The government expenditure at 21pc of GDP was estimated to fall to 20.2pc in 2014 and reach 18.6pc till 2019.
It said the gross government debt was expected to decline from a peak of 63.8pc of GDP in 2012 to 63.7pc in 2014, going down steadily to 54.3pc in 2019.
But the net debt was estimated to go up from 60.3pc in 2013 to 61.2pc during the current year and fall to 60.2pc in 2015 before touching 52.9pc by 2019.
The IMF projected general government deficit at 5.3pc in 2014, 4.2pc in 2015 and 3.3pc in 2016. It will stabilise at 3.2pc till 2019.
It said Pakistan’s maturing debt in 2014 was estimated at 30.2pc of GDP and budget deficit at 5.3pc of GDP and hence there would be a financing need of about 35.5pc of GDP. But in 2015, maturing debt was estimated down at 29.4pc and budget deficit at 4.2pc and total financing needs narrowing down slightly to 33.6pc of GDP.
According to the IMF, the global fiscal risks were now abating somewhat, but remain elevated in advanced economies. In emerging market economies and low-income countries, fiscal vulnerabilities are rising, although at moderate levels.
For example, the average fiscal deficit in advanced economies has nearly halved since the crisis peak and now stood at around 3.5pc of GDP. Fiscal consolidation will continue in 2014 but at a more gradual pace, with a lesser drag on growth.
The exception to this picture is Japan where fiscal consolidation measures are starting this year, notably with the recent first stage of the consumption tax rate increase that took place last week.
The environment faced by emerging economies has turned more challenging. In some economies, financial vulnerabilities and changes in market sentiment will likely compound the fiscal challenges. For example, those economies with higher non-resident holdings may see sharper increases in interest rates as liquidity conditions in advanced economies tighten.

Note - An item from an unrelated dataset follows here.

{"compound": "MgS", "space_group": "#186", "method": "DFT (PBE)", "lowest optical-branch frequency at the BZ center (negative for an imaginary mode) [1/cm]": 63.18, "⟨ε∞⟩": 4.020, "observed": "MgS (rock salt, Fm-3m): electronic permittivity = 5.1"}
{"compound": "fcc Pt", "method": "rev-vdW-DF2", "elastic stiffness constant C44 [GPa]": 81.64, "observed": "C44 = 77 GPa (fcc)"}
{"compound": "ordered Hg0.5Cd0.5S0.75Se0.25", "space_group": "#156", "method": "r2SCAN meta-GGA", "theoretical E_gap [eV]": 0.16}
{"compound": "ordered CoW0.5Mo0.5O4", "space_group": "#12", "method": "PBE+U", "enthalpy of formation [eV per atom]": -1.83}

The IMF advised the advanced economies to continue with fiscal consolidation at a steady and gradual pace to lower debt ratios to prudent levels. The design and implementation of well-articulated, credible medium-term consolidation plans can help in this regard, but these plans are still lacking in some countries, most notably the United States and Japan.

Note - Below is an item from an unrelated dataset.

{"compound": "Se hopping along O-Si⁴⁺-O in amorphous SiO2, model B (around 110: Si-O-Si 144° and 135°) at -2.1% strain with charge -1", "method": "HSE06 (VASP, on a learned potential's structure)", "E_form vs. the atom in crystalline Si and a host of equal charge [eV]": 2.38, "activation barrier Ea for the diffusion jump [eV]": 0.21}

Those emerging market economies with large debt and deficits like Pakistan and most vulnerable to market volatility should start to rein in deficits now.
In other emerging market economies, fiscal reforms are still needed, even if with less urgency.
It said that any spending reform must ensure the sustainability of the major budget items, particularly the government wage bill and social benefits because these constitute major part of the total spending.
Also, the expenditure reforms should seek to achieve efficiency gains, while preserving equity through social programmes.